West Australian Newspapers Holdings (WAN) posted a fall in its first quarter net profit for the 3 months to September, 2007 to $20.6 million from the $25.5 million of prior corresponding period.

However, the story was different at the operating level, with normalised earnings before interest and tax (EBIT) increasing a tidy 12.4% to $47.3 million in the three months to 30 September 2007.

"The underlying EBIT result is the best indicator of the company's true operating performance and confirms the strength both of the company's operations and the Western Australian economy," chief executive officer Ken Steinke said.

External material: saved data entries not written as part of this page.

NaGeSb (P63mc), +2% biaxial strain in the (0001) plane by r²SCAN+SOC => energy relative to the unstrained cell 5.455 meV/atom, mean in-plane stress, positive in tension 1.469 GPa
Pt10TaHf (C2/m) by r²SCAN+rVV10 (remark: doubtful: it includes the strain energy of another functional's geometry) => energy of formation -0.67 eV per atom
Cu4CdMgO6 (Pmm2) by LDA => density of states within about 0.4 eV of the Fermi level 0.341 states/eV per atom
Nb8Te3S (I4mm) by rVV10 => density of states within about 0.4 eV of the Fermi level 0.684 states/eV per atom, shear modulus (Hill average) 30.35 GPa, Young's modulus (Hill average) 78.80 GPa, highest zone-centre vibration of the computed cell 297.2 cm⁻¹, energy of mixing from Nb2Te and Nb2S in the P4/nmm structure 3.332 meV/atom, Poisson's ratio (Hill average) 0.298
B4SbAs3 (P-43m) by PBEsol => volume 14.7 Å³ per atom
RuNiSrGe2 (I-4m2), +3% isotropic strain within the (001) plane by rMS-RPBEl => density of states within about 0.2 eV of the Fermi level 0.497 states/eV per atom, energy relative to the unstrained cell 15.35 meV/atom, mean in-plane stress, positive in tension 4.240 GPa
krypton (P6_3/mmc), 2 GPa by rVV10 (remark: without LO-TO splitting) => top optical phonon 101 cm⁻¹
Al2Ga4BAs7 (R3m) by PBEsol (remark: without LO-TO splitting) => top optical phonon 615 cm⁻¹
Cu9Au2Al (P-3m1) by optB88-vdW (remark: doubtful: it includes the strain energy of another functional's geometry) => energy of mixing from AuCu3 and AlCu3 in the Pm-3m structure 14.97 meV/atom
CdZn2S2Te (Imm2), on the lattice of MgZn2S2Te by PBEsol => calculated band gap 0.62 eV
AlInBP3 (Cm) by PET-MAD-S 1.6 (machine-learned potential) => shear modulus (Hill average) 56.62 GPa, Young's modulus (Hill average) 140.9 GPa, Poisson's ratio (Hill average) 0.244, Vickers hardness (empirical estimate) 8.549 GPa, longitudinal speed of sound in a polycrystal 6.773 km/s, transverse speed of sound in a polycrystal 3.941 km/s
NiTi6As2 (P-62m) by PET-OMat-S (machine-learned potential) => bulk modulus 134 GPa
tetraarsenic triselenide (R-3m), 1.5 GPa by r²SCAN+D3(BJ) => lowest optical phonon at the zone centre (negative if imaginary) 31.04 cm⁻¹
Ag2SrS2 (P-3m1) by HSE06 (remark: without LO-TO splitting) => top optical phonon 253 cm⁻¹
GeSe2O6 (P2_1/c), -0.5% isotropic strain within the (100) plane by PBEsol0 => calculated smallest direct gap 6.570 eV [experimental value: unstrained GeSe2O6 (P21/c): band gap 5.27 eV (powder, optical diffuse reflectance)]
W2V5Ta (I4/mmm) by r2SCAN => resistivity from phonons at 300 K (in the basal plane) 17.31 μΩ cm, resistivity from phonons at 300 K (along c) 16.73 μΩ cm, electron-phonon coupling constant λ 0.898, electrons' mean free path at 300 K 3.194 nm
wurtzite zinc telluride, +3% biaxial strain parallel to (11-20), zero out-of-plane strain by r2SCAN => lowest optical phonon at the zone centre (negative if imaginary) 45.81 cm⁻¹
ZrAgAl (P-6m2), +0.75% uniaxial strain along [0001] by HSE06 => calculated band gap 0.00 eV
MnFeSrSi2 (I-4m2) by SevenNet-0 (machine-learned potential) => volume 17.8 Å³ per atom
Al5N2SbP2 (Cm) by LDA => density of states within about 0.4 eV of the Fermi level 0.105 states/eV per atom
In2Ni (Fm-3m), in the AuIn2 lattice by HSE06 => density of states within about 0.2 eV of the Fermi level 0.428 states/eV per atom, spin polarisation near the Fermi level -4.63 %, largest spin moment on one atom 0.144 μB
In3Al2P5 (I-4m2) by PET-OMat-S (machine-learned potential) => energy of formation -0.37 eV per atom
In3B2As5 (I-4m2) by PBEsol => elastic Debye temperature 289.8 K
Sr2Sb2O5 (C2/m) by MACE-MPA-0 (machine-learned potential) => energy of formation -2.09 eV per atom
4H-elemental silver (P6_3/mmc) by TPSS => density of states within about 0.2 eV of the Fermi level 0.277 states/eV per atom, mean Fermi velocity 13.59 10⁵ m/s
Cd2CaK2Te4 (C2/m) by evGW0@PBEsol => calculated smallest direct gap 2.272 eV
YLaAg2Se4 (P2/m) by PBEsol => lowest optical phonon at the zone centre (negative if imaginary) -32.04 cm⁻¹, mean electronic relative permittivity 9.871, long-wavelength refractive index (mean over directions) 3.142
Pd4PtNb (P2/m) by HSE06 => calculated band gap 0.00 eV
Ti4Al2O11 (P-1) by PBEsol (remark: doubtful) => mean electron mass 2.72 electron masses
MgCd3S2Se2 (Fmm2) by r²SCAN+D3(BJ) => energy of formation -0.98 eV per atom
SnIn2ZnO6 (R-3) by SCAN+rVV10 => volume 12.2 Å³ per atom
Ba2OPo (P4/nmm) by PBEsol => hole mass (harmonic mean over directions) 0.545 m_e, shear modulus (Hill average) 16.61 GPa, Young's modulus (Hill average) 43.32 GPa, elastic constant C11 62.27 GPa, elastic constant C12 43.94 GPa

"The lift in advertising revenue which has more than offset the cost impacts associated with the press installation, which we flagged earlier this year, he said.

Justifying the mixed results, Steinke said: "This quarter's results is also affected by the sale of Hoyts, where a loss has been recorded."

The company said it continued to invest in new products in the digital division.

"We expect most of the installation-related costs to largely dissipate over the next few months," the company said.

Its main three business units produced solid results:

The West Australian, the state's daily paper, produced revenue of $91.5 million, compared to $89.2 in the previous corresponding period.

The West Magazines' revenue was $3.6 million versus $2.7 million.

The Regionals produced $12.4 versus $11.2 million.

Shares remained unchanged at $12.96.